As a Palestinian I condemn the planned war against Iraq, because I know what war is. We are victims of many wars in the Middle East. The exile of half our people goes back to the war of 1948. More than two million refugees have lived for more than fifty years in exile, suffering injustice and repression. The thirty-five year old occupation of our people in the West Bank and Gaza Strip is a result of the so-called Six Day War. In the war of 1973 hundreds of thousands of Palestinians were again expelled. Since April 2002 we have been subjected to an unusual state of war, in which every day people are killed, deaths which at this point are not worthy of mention in the newspapers. We are being robbed of our worth as human beings, our Palestinian society is being destroyed, our basis of existence eradicated.

We all, Palestinians and Israelis, are losing our people and our humanity. We live without any sense of security in our daily lives, more than ever before, because the deployment of the most brutal machinery of war and violence can never bring security. We do not want and we cannot make war on Israel; we want the realization of our human rights and international laws. We want peace with Israel.

The land of the oldest cultures, of arches and arcades, of gilded blue and turquoise colored domes and towers, of date palms and olive trees, this country looks with horror at the death of its inhabitants, whether they be Arabs, Kurds, Kildans, Assyrians, Armenians or Palestinians in IRAQ. 

In the last Gulf War the number of victims of the war and its aftermath reached one million. This time the number in Iraq and the entire region will be much higher. Certainly no one will be spared, neither the supporters nor the opponents of this or that political regime, nor the undecided nor those not asked.

The population will suffer even more, because they have been robbed of their power to choose a political regime able to meet their needs. The Iraqi people have the right of self-determination, to choose a political system that also protects Iraq’s sovereignty over its resources. A war brings with it the danger of incalculable chaos, because the highly tense interests of many countries and political currents will collide in Iraq, and each will try to make the most of the opportunity. The peoples of the Middle East experience violence, humiliation and daily injustice through their political systems, the Palestinians in addition because of the Israeli military occupation. Thus for a long time a basic feeling of powerlessness and hopelessness has reigned.

A war against Iraq can upset the whole region, destabilize the political systems and create a situation that will push the chances for peace into the distant future. The Palestinians fear that their nightmare will be realized: they fear mass expulsion, the destruction of villages, killing of people or destruction of their psychological integrity, a danger above all for the more than 12,000 political prisoners.

The war would prepare fertile soil for radical political movements. From sustained violence comes anger and rage. Such rage robs people of their humanity and dominates life, so that life, even one’s own, becomes unimportant. It raises all barriers and wipes out all values.

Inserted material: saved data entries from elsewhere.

Relaxed surfaces of TaCuAu2Te4 (Pma2)

Miller indices refer to the conventional cell with roughly a = 8.6 Å, b = 8.6 Å, c = 6.2 Å. A slab's termination, or an adsorbate's site, needn't be the most stable one. Unless it was free, the lattice is the bulk crystal's, which may come from another functional.

A (001) slab (8 Au, 4 Cu, 4 Ta and 16 Te atoms), relaxed in r2SCAN+rVV10 with the first 10 atoms held:
32
Lattice="8.5956 0 0 0 8.5947 0 0 0 27.1899" pbc="T T F"
Te 2.038 0.079 12.045
Te 2.038 4.219 12.045
Te 6.557 4.376 12.045
Te 6.557 8.516 12.045
Au 6.597 2.149 13.595
Au 1.999 6.446 13.595
Te 4.291 2.149 15.045
Te 4.305 6.446 15.045
Te 0.149 2.149 15.238
Te 8.446 6.446 15.238
Au 6.574 2.149 7.806
Te 4.128 6.446 8.798
Te 4.204 2.149 8.908
Te 8.564 6.446 8.993
Te 0.226 2.149 9.141
Cu 8.591 4.35 10.492
Au 4.316 4.352 10.503
Ta 2.107 6.446 10.515
Au 4.316 8.54 10.503
Cu 8.591 8.542 10.492
Ta 6.457 2.149 10.564
Ta 2.133 6.446 16.621
Ta 6.467 2.149 16.671
Au 4.355 4.311 16.703
Cu 8.546 4.304 16.68
Au 4.355 8.581 16.703
Cu 8.546 8.588 16.68
Te 2.049 0.161 18.16
Te 2.049 4.137 18.16
Te 6.556 0.067 18.292
Te 6.556 4.23 18.292
Au 2.017 6.446 19.382

A (110) slab (16 Au, 8 Cu, 8 Ta and 32 Te atoms), relaxed in r2SCAN+rVV10:
64
Lattice="12.1554 0 0 0 12.2899 0 0 0 27.0554" pbc="T T F"
Au 12.014 0.011 7.782
Cu 6.211 6.133 7.891
Te 4.69 10.875 8.731
Te 1.344 7.593 8.791
Te 7.717 1.407 8.882
Te 1.537 1.647 8.93
Te 4.564 4.606 8.852
Te 10.551 4.69 8.939
Te 7.798 7.638 8.987
Te 10.402 10.688 9.061
Au 6.232 3.075 10.407
Au 2.986 6.206 10.433
Au 6.092 9.255 10.382
Au 3.049 12.217 10.416
Ta 6.109 0.022 10.456
Cu 9.099 0.039 10.542
Ta 12.118 6.117 10.508
Au 12.122 9.156 10.537
Ta 12.13 12.274 10.543
Au 12.01 3.076 10.566
Cu 9.163 6.103 10.555
Ta 6.094 6.157 10.55
Te 4.512 1.633 11.976
Te 7.723 4.626 12.046
Te 4.511 7.778 12.015
Te 7.71 10.756 12.007
Te 10.553 1.422 12.142
Te 1.525 4.591 12.119
Te 10.551 7.59 12.141
Te 1.51 10.744 12.112
Au 6.074 0.039 13.504
Cu 12.153 6.109 13.52
Cu -0.001 12.254 13.535
Au 6.078 6.184 13.551
Te 1.602 1.445 14.914
Te 10.642 4.599 14.944
Te 1.599 7.567 14.913
Te 10.628 10.736 14.937
Te 7.642 1.633 15.04
Te 4.442 4.611 15.049
Te 4.43 10.771 15.01
Te 7.641 7.778 15.08
Ta 6.058 0.012 16.505
Au 0.031 3.011 16.518
Ta 0.022 6.129 16.512
Cu 3.053 6.184 16.513
Au 0.143 9.221 16.489
Cu 2.989 12.248 16.501
Ta 0.034 12.262 16.547
Au 9.167 0.061 16.623
Au 9.104 6.072 16.64
Ta 6.044 6.167 16.6
Au 5.921 9.22 16.649
Au 6.06 3.11 16.674
Te 1.75 4.543 17.994
Te 4.355 1.493 18.068
Te 10.615 7.792 18.126
Te 1.602 10.835 18.117
Te 4.436 7.552 18.174
Te 7.588 10.751 18.203
Te 10.808 1.448 18.264
Te 7.463 4.73 18.325
Cu 5.942 12.278 19.165
Au 0.138 6.156 19.274

A (001) slab (8 Au, 4 Cu, 4 Ta and 16 Te atoms), relaxed in r2SCAN+rVV10 with the first 16 atoms held:
32
Lattice="8.5956 0 0 0 8.5947 0 0 0 25.6396" pbc="T T F"
Cu 0 0 10.506
Au 4.298 0 10.539
Ta 6.468 2.149 10.52
Cu 0 4.297 10.506
Au 4.298 4.297 10.539
Ta 2.128 6.446 10.52
Te 2.038 0.079 12.045
Te 2.038 4.219 12.045
Te 6.557 4.376 12.045
Te 6.557 8.516 12.045
Au 6.597 2.149 13.595
Au 1.999 6.446 13.595
Te 4.291 2.149 15.045
Te 4.305 6.446 15.045
Te 0.149 2.149 15.238
Te 8.446 6.446 15.238
Au 6.575 2.149 7.761
Au 2.021 6.446 7.761
Te 4.193 2.149 8.861
Te 4.402 6.446 8.861
Te 0.244 2.149 9.09
Te 8.351 6.446 9.09
Cu 0 0 16.702
Au 4.298 0 16.744
Ta 6.466 2.149 16.653
Cu 0 4.297 16.702
Au 4.298 4.297 16.744
Ta 2.129 6.446 16.653
Te 6.555 0.079 18.269
Te 6.555 4.218 18.269
Te 2.041 4.376 18.269
Te 2.041 8.516 18.269

A (010) slab (8 Au, 4 Cu, 4 Ta and 16 Te atoms), relaxed in r2SCAN+rVV10:
32
Lattice="6.145 0 0 0 8.5947 0 0 0 32.1052" pbc="T T F"
Te 4.649 6.628 7.416
Au 6.018 4.429 7.823
Te 1.433 0.054 9.583
Ta 0.021 6.441 9.67
Au 3.092 6.476 9.654
Te 1.615 4.151 9.777
Te 4.733 2.12 11.603
Cu 6.125 4.294 11.747
Cu 0.02 8.557 11.721
Te 4.676 6.436 11.894
Au 3.076 2.125 13.744
Te 1.519 4.353 13.794
Te 1.525 8.49 13.788
Ta 0.002 2.12 13.88
Au 0.021 8.567 16.047
Te 4.523 2.121 16.052
Au 0.021 4.27 16.058
Te 4.523 6.419 16.053
Ta 0.002 6.417 18.225
Te 1.519 0.055 18.311
Te 1.525 4.192 18.317
Au 3.076 6.422 18.362
Te 4.676 2.139 20.211
Cu 0.02 4.259 20.385
Cu 6.125 8.591 20.358
Te 4.733 6.417 20.502
Te 1.615 8.448 22.328
Ta 0.021 2.144 22.436
Au 3.092 2.178 22.451
Te 1.433 4.352 22.522
Au 6.018 0.131 24.283
Te 4.649 2.331 24.689

A (120) slab (12 Au, 6 Cu, 6 Ta and 24 Te atoms), relaxed in r2SCAN+rVV10 with the first 24 atoms held:
48
Lattice="6.145 0 0 0 19.2187 0 0 0 29.3212" pbc="T T F"
Te 1.526 18.377 12.198
Cu 6.132 3.843 12.261
Te 1.526 8.528 12.325
Au 0.02 13.452 12.261
Te 4.719 5.831 13.089
Ta 0.001 10.56 13.241
Te 4.526 15.371 13.229
Au 3.076 10.502 13.357
Te 1.526 2.861 14.049
Cu 6.132 7.686 14.183
Au 0.02 17.296 14.183
Te 1.526 12.512 14.317
Au 3.076 4.871 15.01
Te 4.526 0.002 15.138
Ta 0.001 4.813 15.125
Te 4.719 9.541 15.278
Te 1.526 6.845 16.042
Au 0.02 1.921 16.105
Cu 6.132 11.53 16.105
Te 1.526 16.215 16.169
Te 4.719 13.518 16.933
Te 4.526 3.839 17.073
Ta 0.001 18.247 17.085
Au 3.076 18.189 17.201
Te 4.656 3.748 7.362
Te 1.442 0.956 8.384
Au 6.036 5.521 8.713
Cu 0.028 15.64 8.764
Te 4.666 17.512 9.261
Au 3.102 2.862 9.425
Ta 0.026 2.889 9.452
Te 1.549 14.361 10.196
Cu 0.044 0.085 10.342
Te 1.625 4.878 10.584
Te 4.648 11.377 11.237
Au 3.08 16.398 11.174
Ta 6.133 16.369 11.306
Te 4.681 1.877 11.442
Au 6.114 5.752 17.799
Te 1.466 10.496 17.949
Cu 6.123 15.374 18.033
Te 1.456 0.931 18.213
Ta 0.053 12.49 18.899
Au 3.115 12.469 18.895
Te 4.773 17.267 19.11
Te 1.63 14.59 19.842
Te 4.672 11.289 20.808
Au 6.075 13.403 21.468

Relaxed structures from a DFT study of SiMe3Cl adsorbed on a free sheet of graphene

They can include metastable forms and reference structures, such as a clean host or a free molecule. Learned potentials proposed many of the starting structures, and made any amorphous part.

A slab (C53ClH9Si), relaxed in r2SCAN+rVV10 with the first atom held:
64
Lattice="12.2736 0 0 -6.1368 10.6293 0 0 0 21" pbc="T T F"
C 0 0 5.001
C 2.456 0 5
C 4.911 0 5.01
C 7.365 0 5.01
C 9.82 0 4.998
C 0 1.417 5.002
C 2.456 1.417 5.001
C 4.911 1.417 5.01
C 7.365 1.417 5.01
C 9.82 1.417 4.999
C -1.227 2.125 5.002
C 1.228 2.126 5.002
C 3.683 2.126 5.008
C 6.138 2.125 5.012
C 8.593 2.125 5.007
C -1.227 3.542 5.009
C 1.228 3.543 5.01
C 3.683 3.543 5.011
C 6.138 3.542 5.012
C 8.593 3.542 5.011
C -2.454 4.251 5.011
C 0.001 4.251 5.013
C 2.455 4.251 5.012
C 4.91 4.251 5.012
C 7.365 4.251 5.012
C -2.454 5.668 5.013
C 0.001 5.668 5.016
C 2.456 5.669 5.014
C 4.91 5.668 5.01
C 7.365 5.668 5.009
C -3.681 6.377 5.009
C -1.227 6.377 5.014
C 1.228 6.377 5.015
C 3.683 6.377 5.011
C 6.138 6.377 5.005
C -3.681 7.794 5.005
C -1.226 7.794 5.013
C 1.228 7.795 5.014
C 3.683 7.795 5.007
C 6.137 7.794 4.996
C -4.909 8.503 4.997
C -2.454 8.503 5.009
C 0.001 8.503 5.014
C 2.456 8.503 5.01
C 4.91 8.504 4.998
C -4.909 9.92 4.998
C -2.454 9.92 5.006
C 0.001 9.92 5.012
C 2.456 9.921 5.006
C 4.91 9.921 4.998
H 1.544 0.862 7.558
H 6.258 8.759 7.55
Cl 10.564 0.816 8.398
C 1.459 0.902 8.645
C 6.181 8.801 8.637
H 1.386 1.95 8.938
H 5.285 8.253 8.933
H 2.381 0.493 9.068
H 7.05 8.285 9.056
Si 6.123 10.561 9.231
C 12.072 0.022 11.079
H -0.283 1.056 11.417
H 5.043 10.117 11.409
H -5.473 10.201 11.572

A slab (C53ClH9Si), relaxed in r2SCAN+rVV10 with the first atom held:
64
Lattice="12.2736 0 0 -6.1368 10.6293 0 0 0 21" pbc="T T F"
C 0 0 5.001
C 2.455 0 5.004
C 4.91 0 5.006
C 7.364 0 5.005
C 9.819 0 5.002
C 0 1.417 4.991
C 2.455 1.417 5.001
C 4.91 1.417 5.006
C 7.365 1.417 5.001
C 9.819 1.417 4.992
C -1.228 2.126 4.982
C 1.227 2.126 4.99
C 3.682 2.126 5.004
C 6.137 2.126 5.003
C 8.592 2.127 4.99
C -1.228 3.543 4.966
C 1.227 3.543 4.982
C 3.683 3.543 5.002
C 6.138 3.543 5.001
C 8.592 3.543 4.978
C -2.455 4.252 4.962
C 0 4.252 4.968
C 2.455 4.252 4.993
C 4.91 4.252 5.004
C 7.365 4.252 4.991
C -2.455 5.668 4.968
C 0 5.669 4.968
C 2.455 5.669 4.994
C 4.91 5.669 5.005
C 7.365 5.669 4.994
C -3.682 6.377 4.986
C -1.228 6.377 4.971
C 1.227 6.378 4.984
C 3.682 6.378 5.003
C 6.137 6.377 5.003
C -3.682 7.794 4.996
C -1.227 7.794 4.99
C 1.228 7.795 4.996
C 3.682 7.795 5.005
C 6.137 7.795 5.005
C -4.909 8.503 5.003
C -2.455 8.503 4.998
C 0 8.503 4.998
C 2.455 8.504 5.004
C 4.91 8.503 5.007
C -4.909 9.921 5.004
C -2.455 9.92 5.005
C 0 9.921 5.005
C 2.455 9.921 5.005
C 4.91 9.921 5.004
H 0.038 3.047 7.527
H -0.053 6.144 7.609
Cl 9.395 4.496 8.401
C -0.064 3.022 8.613
C -0.143 6.099 8.695
H -0.591 2.104 8.882
H 0.94 2.975 9.044
H -0.711 6.972 9.023
H 0.862 6.168 9.119
Si -0.967 4.523 9.236
C -1.183 4.468 11.082
H -1.708 3.562 11.389
H -1.756 5.327 11.436
H -0.211 4.481 11.581

A slab (C53ClH9Si), relaxed in r2SCAN+rVV10 with the first atom held:
64
Lattice="12.2736 0 0 -6.1368 10.6293 0 0 0 21" pbc="T T F"
C 0 0 5.001
C 2.454 0 5.034
C 7.364 -0.001 5.043
C 9.819 -0.001 5.011
C 0 1.417 5
C 2.454 1.417 5.032
C 7.364 1.417 5.042
C 9.819 1.417 5.007
C -1.227 2.125 5.004
C 1.227 2.125 5.017
C 3.682 2.125 5.046
C 8.592 2.125 5.029
C -1.227 3.542 5.022
C 1.227 3.542 5.031
C 3.682 3.542 5.05
C 8.592 3.542 5.04
C -2.454 4.25 5.037
C 0 4.25 5.033
C 2.454 4.25 5.045
C -2.455 5.668 5.049
C 0 5.667 5.047
C -3.682 7.794 5.049
C 3.682 7.794 5.043
C 6.137 7.794 5.041
C -4.91 8.503 5.038
C 2.454 8.502 5.043
C 4.909 8.503 5.031
C -4.909 9.92 5.022
C -2.455 9.92 5.048
C 2.455 9.92 5.033
C 4.909 9.92 5.009
C 4.909 -0.001 5.052
C 4.909 1.416 5.052
C 6.137 2.125 5.052
C 6.137 3.542 5.054
C 4.909 4.251 5.055
C 7.364 4.251 5.051
C 2.454 5.668 5.051
C 4.909 5.668 5.054
C 7.364 5.668 5.053
C -3.682 6.377 5.053
C -1.227 6.376 5.051
C 1.227 6.376 5.051
C 3.682 6.377 5.051
C 6.137 6.377 5.052
C -1.227 7.794 5.055
C 1.227 7.794 5.052
C -2.455 8.503 5.052
C 0 8.502 5.054
C 0 9.92 5.052
H 9.448 0.841 7.639
H 5.98 9.935 7.64
Cl -0.031 2.605 8.381
C 9.524 0.977 8.719
C 6.05 10.065 8.721
H 9.032 1.917 8.976
H -5.165 10.102 8.989
H 8.974 0.163 9.199
H 5.612 9.182 9.195
Si 11.298 0.973 9.273
C 11.434 1.212 11.112
H 0.205 1.252 11.427
H 10.952 2.139 11.424
H 10.953 0.385 11.642

A slab (C53ClH9Si), relaxed in r2SCAN+rVV10 with the first atom held:
64
Lattice="12.2736 0 0 -6.1368 10.6293 0 0 0 21" pbc="T T F"
C 0 0 5.001
C 2.455 0 4.996
C 4.909 0 4.992
C 7.364 0 4.987
C 9.818 0 4.989
C 0 1.417 5.003
C 2.455 1.417 4.998
C 4.909 1.417 4.992
C 7.364 1.417 4.99
C 9.819 1.417 4.996
C -1.228 2.126 5.001
C 1.227 2.126 5.001
C 3.682 2.126 4.994
C 6.137 2.126 4.99
C 8.591 2.126 4.993
C -1.227 3.543 4.999
C 1.227 3.543 4.997
C 3.682 3.543 4.989
C 6.137 3.543 4.987
C 8.591 3.543 4.993
C -2.455 4.251 4.995
C 0 4.251 4.998
C 2.455 4.251 4.991
C 4.909 4.251 4.983
C 7.364 4.251 4.988
C -2.455 5.669 4.993
C 0 5.669 4.994
C 2.455 5.668 4.985
C 4.909 5.668 4.976
C 7.364 5.668 4.985
C -3.682 6.377 4.99
C -1.228 6.377 4.993
C 1.227 6.377 4.988
C 3.682 6.377 4.977
C 6.137 6.377 4.979
C -3.682 7.794 4.99
C -1.227 7.794 4.992
C 1.227 7.794 4.986
C 3.682 7.794 4.98
C 6.137 7.794 4.984
C -4.909 8.503 4.987
C -2.455 8.503 4.992
C 0 8.503 4.989
C 2.454 8.503 4.98
C 4.909 8.503 4.986
C -4.909 9.92 4.993
C -2.455 9.92 4.994
C 0 9.92 4.989
C 2.454 9.92 4.982
C 4.909 9.921 4.993
H 4.89 6.625 7.543
H 3.336 9.383 7.547
H 6.5 9.35 7.556
C 4.885 6.675 8.635
C 6.452 9.318 8.647
C 3.38 9.353 8.638
H 5.76 6.135 9.002
H 3.993 6.157 8.993
H -4.93 8.803 9.009
H 2.474 8.862 8.999
H -5.793 10.344 9.017
H 3.376 10.382 9.005
Si 4.904 8.447 9.199
Cl 4.9 8.441 11.277

Relaxed point defects in HfNb3C4 (Pm-3m)

Each is one defect in a periodic cell, named by the atoms that it adds and removes. Nearby atoms may have rearranged, and its site needn't be the most stable one. Unless it was free, the lattice is the bulk crystal's, which may come from another functional.

One interstitial H atom (C16HHf4Nb12), relaxed in r2SCAN with the lattice free:
33
Lattice="-4.5445 -4.5321 -4.5321 -4.5321 -4.5444 4.5321 -4.5197 4.5197 4.5197" pbc="T T T"
Nb -6.861 -6.785 -0.168
C -6.824 -4.56 -0.025
Nb -6.806 -2.303 -0.021
C -4.546 -2.289 -0.026
Nb -2.29 -2.28 0.041
C -9.078 -4.569 2.241
Nb -9.083 -2.309 2.227
C -6.82 -2.306 2.249
Nb -4.551 -2.303 2.234
C -2.288 -2.282 2.237
C -9.074 -0.036 2.24
C -4.554 -0.016 2.243
Nb -2.267 -0.019 2.234
Nb -9.145 -6.824 2.251
C -6.867 -6.78 2.295
Nb -6.822 -4.501 2.251
Nb -6.849 -0.178 2.277
C -11.346 -4.56 4.515
Hf -9.091 -4.556 4.519
C -6.813 -4.569 4.506
C -9.086 -2.3 4.515
Nb -6.799 -2.309 4.512
C -4.542 -2.29 4.507
Hf -9.078 -0.047 4.506
C -6.812 -0.036 4.502
Hf -4.546 -0.024 4.496
C -4.534 2.242 4.502
H -10.736 -2.91 6.165
Nb -8.924 -2.265 6.809
C -6.796 -2.294 6.781
C -9.066 -0.041 6.772
Nb -6.793 -0.031 6.759
Hf -9.055 -0.037 9.038

One interstitial N atom (C32Hf8NNb24), relaxed in r2SCAN with the lattice free:
65
Lattice="9.0793 0.0037 0.0037 0.0037 9.0793 0.0037 0.0037 0.0037 9.0793" pbc="T T T"
Hf 4.527 0.006 0.003
Hf 0.009 4.525 0.003
Nb 6.802 6.799 0.018
N 1.621 1.618 1.615
Nb 4.626 2.332 2.329
C 6.801 2.266 2.263
Nb 8.912 2.324 2.321
C 4.552 4.549 2.274
C 9.077 4.529 2.275
Nb 2.334 4.624 2.329
Nb 6.77 4.563 2.253
C 2.269 6.799 2.263
Nb 4.566 6.767 2.253
C 6.815 6.813 2.267
Nb 9.054 6.794 2.285
Nb 2.326 8.909 2.321
C 8.997 8.995 2.295
C 4.531 9.075 2.275
Nb 6.796 9.052 2.285
C 2.384 2.382 2.379
Hf 0.009 0.006 4.522
C 4.552 2.277 4.547
C 9.077 2.278 4.526
C 2.28 4.549 4.547
Hf 9.063 4.536 4.533
C 6.812 4.552 4.549
C 4.554 6.81 4.549
Nb 6.823 6.82 4.524
C 9.076 6.809 4.547
C 2.281 9.075 4.526
Hf 4.538 9.06 4.533
C 6.811 9.074 4.547
Nb 2.334 2.332 4.621
Nb 6.77 2.256 4.56
Hf 4.565 4.563 4.56
Nb 2.259 6.767 4.56
Nb 6.802 0.021 6.796
C 2.269 2.266 6.796
Nb 4.566 2.256 6.764
C 6.815 2.27 6.81
Nb 9.054 2.288 6.791
Nb 6.823 4.527 6.817
Nb 2.259 4.563 6.764
C 4.554 4.552 6.807
C 9.076 4.55 6.806
Nb 0.024 6.799 6.796
C 2.273 6.813 6.81
Nb 4.53 6.82 6.817
C 6.816 6.814 6.811
C 0.006 9.08 6.809
Nb 2.29 9.052 6.791
C 4.553 9.074 6.806
Nb 2.326 2.324 8.907
Nb 6.796 2.288 9.049
C 8.997 2.298 8.992
Nb 2.29 6.794 9.049
C 2.3 8.995 8.992
Hf 0.006 0.004 9.077
C 4.531 2.278 9.072
C 2.281 4.529 9.072
Hf 4.538 4.536 9.057
C 6.811 4.55 9.071
C 0.006 6.812 9.077
C 4.553 6.809 9.071
C 6.818 9.083 9.08

One interstitial B atom (BC32Hf8Nb24), relaxed in r2SCAN with the lattice free:
65
Lattice="9.065 -0.0353 -0.0353 -0.0353 9.0729 0.0382 -0.0353 0.0382 9.0729" pbc="T T T"
Hf -0.003 4.502 0.034
C 6.79 4.498 -0.004
Nb 6.784 6.763 0.006
C 0.088 2.197 0.208
B 0.932 1.404 1.401
C 0.088 0.211 2.194
C 2.071 2.191 2.189
Nb 4.55 2.241 2.238
Nb 4.528 6.781 2.247
C 6.671 2.29 2.287
C 4.475 4.511 2.258
Nb 2.262 4.562 2.274
Nb 6.703 4.619 2.257
C 9.005 4.601 2.293
Nb -0.026 6.775 2.287
C 2.253 6.754 2.274
C 6.786 6.826 2.259
Nb 2.346 8.918 2.289
C 4.526 9.047 2.273
Nb 6.748 9.018 2.256
Nb 8.728 2.523 2.52
Hf -0.003 0.037 4.499
C 6.79 -0.001 4.495
C 4.475 2.261 4.508
C 2.231 4.541 4.538
Hf 4.494 4.539 4.536
C 6.743 4.552 4.549
Nb 2.232 6.806 4.517
C 4.505 6.797 4.543
Nb 6.763 6.819 4.513
C -0.033 6.855 4.545
C 2.233 9.069 4.532
Hf 4.496 9.06 4.543
Nb 2.262 2.276 4.559
Nb 6.703 2.26 4.616
C 9.005 2.296 4.598
Hf 9.017 4.578 4.575
Nb 2.259 0.021 6.759
Nb 6.784 0.009 6.76
Nb 4.528 2.25 6.778
Nb -0.026 2.289 6.772
C 2.253 2.277 6.751
C 6.786 2.262 6.823
Nb 2.232 4.52 6.803
C 4.505 4.546 6.794
Nb 6.763 4.516 6.816
Nb 0.011 6.804 6.801
C 2.23 6.806 6.803
Nb 4.441 6.813 6.81
C 6.756 6.797 6.794
C -0.051 9.087 6.797
C 4.489 9.061 6.804
C -0.033 4.548 6.852
Nb 2.346 2.292 8.915
C 4.526 2.275 9.044
Nb 6.748 2.259 9.015
Hf -0.062 9.018 9.015
C 2.259 9.021 9.018
C 2.233 4.535 9.066
Hf 4.496 4.546 9.057
C -0.051 6.799 9.084
Nb 2.223 6.8 9.091
C 4.489 6.807 9.058
Hf 4.493 9.07 9.067
C 6.754 9.066 9.063

One interstitial F atom (C32FHf8Nb24), relaxed in r2SCAN with the lattice free:
65
Lattice="9.1022 -0.0298 0.0355 -0.0298 9.1022 0.0356 0.0355 0.0355 9.0784" pbc="T T T"
Hf 4.584 0.005 0.037
Hf 0.008 4.582 0.037
C 6.819 4.57 0.046
C 4.572 6.817 0.046
C 4.519 2.269 0.087
C 2.271 4.517 0.087
Hf 4.53 4.528 0.073
Nb 6.833 6.831 0.093
C 1.019 1.017 1.586
C 0.11 0.108 2.198
C 4.629 0.031 2.314
Nb 4.811 2.297 2.301
C 6.831 2.317 2.319
C 0.034 4.626 2.314
C 4.576 4.573 2.329
Nb 6.821 4.666 2.318
Nb 2.299 4.808 2.301
C 2.319 6.828 2.319
Nb 4.669 6.819 2.318
Nb 9.061 6.82 2.341
C 6.867 6.864 2.327
Nb 6.822 9.059 2.341
Nb 8.872 2.447 2.396
Nb 2.449 8.869 2.396
F 2.6 2.598 2.581
Hf 0.069 0.066 4.55
C 2.353 0.056 4.54
C 0.059 2.35 4.54
Hf 4.611 0.043 4.574
C 6.892 0.028 4.568
C 4.587 2.309 4.593
Hf 0.046 4.608 4.574
C 2.311 4.585 4.593
Hf 4.574 4.572 4.596
C 6.852 4.593 4.611
C 4.596 6.849 4.611
C 0.03 6.889 4.569
Nb 6.855 6.852 4.559
Nb 6.846 2.311 4.66
Nb 2.313 6.844 4.66
Nb 2.332 2.33 4.825
C 0.032 0.029 6.764
C 4.611 0.018 6.845
Nb 6.839 0.048 6.822
Nb 9.086 2.337 6.842
C 0.021 4.608 6.845
Nb 0.05 6.837 6.822
Nb 2.34 9.083 6.842
C 2.289 2.286 6.904
Nb 4.606 2.31 6.899
C 6.85 2.308 6.858
Nb 2.313 4.603 6.899
C 4.583 4.581 6.882
Nb 6.846 4.563 6.875
C 2.311 6.848 6.858
Nb 4.566 6.844 6.875
C 6.855 6.853 6.864
Nb 2.189 2.186 8.999
Hf 9.09 9.088 9.035
C 6.88 0.016 9.084
Nb 6.91 2.303 9.058
C 9.029 2.366 9.05
C 0.018 6.878 9.084
Nb 2.306 6.907 9.058
C 2.368 9.027 9.05

One interstitial P atom (C32Hf8Nb24P), relaxed in r2SCAN with the lattice free:
65
Lattice="9.0859 -0.0007 0.0006 -0.0007 9.1351 0.0381 0.0007 0.0381 9.1351" pbc="T T T"
Nb 6.812 6.856 0.06
Nb 2.267 8.847 2.005
Nb 4.755 2.365 2.193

Ask yourselves, how can such rage develop? It develops from suffering obvious injustice, a part of daily life in the Middle East. The call to end the violence and to uphold international and humanitarian laws and thus respect UN resolutions, must apply equally to all.

We demand disarmament across the entire Middle East, including Israel. We are worried about the people of Iraq, also about our families there. We are worried about how we will deal with the grief of those who survive the war physically, and those who will experience psychological breakdowns. We know what occupation is; we know the suffering of traumatized children and adults. No one should ever have to experience this, including the Iraqis.

Yesterday I telephoned my sister-in-law in Baghdad. I asked her how they were preparing, what actions they had taken for survival. She answered quietly, simply and yet firmly: there is little that can be done; we put our souls in God’s hands.

The future is also in our hands. Politicians, journalists, business people, writers and artists and all influential people are now, here and today, called on to prevent war.